[Pacemaker] Need to relax corosync due to backup of VM through snapshot

Wed Nov 20 15:58:01 UTC 2013

Hello,
trying to relax timeout because of backups that runs usign Netbackup
and VMware storage api and causing cluster reconfiguration
Based on docs  I thought that the timeout should be

token x token_retransmits_before_loss_const

but actually through my tests I see that setting or not setting the
second one the timeout is equal to the token value...
Is this correct and expected?

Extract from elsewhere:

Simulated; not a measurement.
{"formula": "VPd5Au2", "space_group": "Pbam", "property": "relaxed structure and formation energy", "method": {"name": "r²SCAN", "program": "dft", "known_error": "On magnetic metals in our tests, it missed measured formation enthalpies by 0.08 eV per atom and volumes by 2% on average. Its competing phases and elements may have used any of our builds. Put on one zero, their energies agreed within 0.13 meV per atom in nine of ten, but about one magnetic run in fifty ended in another state."}, "notes": ["A learned potential took the relaxation's first steps, and DFT finished it. No distortion of lower symmetry was looked for, except any that an order of spins or orbitals brings, so the crystal may be unstable against one.", "The values with spin–orbit coupling rest on a further run, with no atom moved and the spins started along c. All the others leave it out.", "The hull is built from a list of measured and predicted phases of these elements, in the same method. Most of those were relaxed by a learned potential and then loosely by DFT, which in a few left the potential's cell as it was.", "In our tests the cohesive energies of 22 transition metals missed by 0.4 eV per atom on average, and a compound carries its elements' errors in proportion.", "The states at the Fermi level are averaged over about 0.1 eV.", "A label such as Pd1 counts that element's sites, in the structure's order.", "The formation energy is relative to bcc V, fcc Pd (ferromagnetic in r²SCAN, unlike the real metal; the moments lower that metal by about 10 meV per Pd atom) and fcc Au.", "r²SCAN can give a metal moments that are too large, or that the real one lacks, and can choose the wrong order."], "structure": {"cell": {"a": 5.576, "b": 11.126, "c": 3.979}, "sites": [["V", "2a", 0, 0, 0], ["Pd", "2c", 0, 0.5, 0], ["Pd", "4g", 0.0084, 0.2439, 0], ["Pd", "4h", 0.2379, 0.8798, 0.5], ["Au", "4h", 0.2408, 0.6261, 0.5]], "relaxed_in": "r²SCAN", "before_relaxation": {"source": "a calculated one from the Alexandria database", "space_group": "Pbam", "cell": {"a": 5.624, "b": 11.215, "c": 3.994}, "sites": [["V", "2a", 0, 0, 0], ["Pd", "2c", 0, 0.5, 0], ["Pd", "4g", 0.0084, 0.2419, 0], ["Pd", "4h", 0.2343, 0.8818, 0.5], ["Au", "4h", 0.2391, 0.6267, 0.5]]}}, "values": {"formation_energy_eV_per_atom": -0.194, "energy_above_hull_meV_per_atom": 7, "cohesive_energy_eV_per_atom": 4.2, "band_gap_eV": 0.0, "states_at_fermi_level_per_eV_per_atom": 0.52, "unenhanced_sommerfeld_coefficient_mJ_per_K2_per_mol_of_atoms": 1.22, "density_g_per_cm3": 13.14, "volume_Å3_per_atom": 15.43, "magnetic_order": "ferromagnetic", "kind_of_order_is_decided_in_this_method": true, "net_moment_μB_per_formula_unit": 1.99, "formation_energy_with_spin_orbit_eV_per_atom": -0.203, "band_gap_with_spin_orbit_eV": 0.0, "states_at_fermi_level_with_spin_orbit_per_eV_per_atom": 0.57, "dimensions_of_bonding": 3, "is_polar": false, "nearest_neighbours_Å": {"V–Pd": 2.71, "Pd–Au": 2.74}, "neighbours": {"V": "8 Pd (2 at 2.71, 4 at 2.74 and 2 at 2.79 Å) and 4 Au at 2.83 Å [cuboctahedron]", "Pd1": "4 Au at 2.78 Å, 2 V at 2.79 Å and 6 Pd (4 at 2.81 and 2 at 2.85 Å) [cuboctahedron]", "Pd2": "1 V at 2.71 Å, 4 Au (2 at 2.76 and 2 at 2.82 Å) and 7 Pd at 2.78 to 2.87 Å [cuboctahedron]", "Pd3": "2 V at 2.74 Å, 4 Au at 2.74 to 2.82 Å and 6 Pd (2 at 2.78, 2 at 2.81 and 2 at 2.87 Å) [cuboctahedron]", "Au": "10 Pd at 2.74 to 2.82 Å and 2 V at 2.83 Å [cuboctahedron]"}, "shortest_distances_of_other_pairs_Å": {"Au–Au": 3.88, "V–V": 3.98}, "lowest_mixture_of_other_formulas": [{"formula": "VPd6Au5", "space_group": "Immm", "share_of_atoms": 0.5, "formation_energy_eV_per_atom": -0.175, "structure_is_by_analogy": true}, {"formula": "VPd6Au", "space_group": "P4/mmm", "share_of_atoms": 0.333, "formation_energy_eV_per_atom": -0.204, "structure_is_from": "Alexandria"}, {"formula": "VPd3", "space_group": "I4/mmm", "share_of_atoms": 0.167, "formation_energy_eV_per_atom": -0.278, "structure_is_from": "the Materials Project"}], "energy_above_that_mixture_meV_per_atom": 7}, "notes_on_the_results": {"notes": ["Another structure of this formula, one built by analogy with a form of NbPd₅Au₂, in space group I4/mmm, lies 7 meV per atom below the crystal. That structure has a formation energy of −0.201 eV per atom and 15.4 Å³ per atom, and is listed with 8 atoms in its primitive cell. On its own mesh of k-points, that structure's gap is zero in r²SCAN."]}, "run_times": {"relaxation_and_ground_state": ["The learned potential PET-OMat, first guess at the structure, which DFT may not use (16 atoms): 12 s on 4 vCPUs (AMD EPYC).", "r²SCAN single point, 2 runs (16 atoms): 33 s (140 k-points, light settings) and 52 s (32 k-points, spin-polarised) on 4 vCPUs (Intel Xeon).", "r²SCAN single point, 15 runs (spin-polarised): from 11 s (16 atoms, 160 k-points, light settings) to 3.6 min (32 atoms, 200 k-points) on 16 vCPUs, summing to 16 min.", "r²SCAN relaxation (16 atoms, 180 k-points, spin-polarised, 4 steps): 36 s on 16 vCPUs (Intel Xeon).", "r²SCAN single point with band energies (16 atoms, 400 k-points, bands at 179 k-points, spin-polarised): 2.0 min on 16 vCPUs (Intel Xeon).", "r²SCAN single point with density of states (16 atoms, 108 k-points, 864-point k-mesh for the density of states, spin-polarised): 57 s on 16 vCPUs (Intel Xeon).", "r²SCAN+SOC single point with density of states (16 atoms, 108 k-points, 864-point k-mesh for the density of states): 3.4 min on 16 vCPUs (Intel Xeon).", "Together these used 6.2 vCPU-hours."]}}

WHat is then the meaning of
token_retransmits_before_loss_const?

My test system is SLES 11 SP2 with HA extension

SO my current test config is:
  # diff corosync.conf corosync.conf.pre181113
24,25c24
< #token: 5000
< token: 120000
---
> token: 5000
28c27
< #token_retransmits_before_loss_const: 10
---
> token_retransmits_before_loss_const: 10

ALso due to drbd in place too (mastsr/save resource in pacemaker), I set this:
/etc/drbd.d # diff global_common.conf global_common.conf.pre181113
47,50c47
< connect-int 61;
< ping-int 61;
< timeout 600;
< ping-timeout 600;
---
> ping-timeout 100;

So that I allow 60 seconds for drbd timeouts.

Any comment?
Any different strategies successfully used in similar environments
where high latencies get in place at snapshot deletion when
consolidate phase of disks is executed?

Thanks in advance,
Gianluca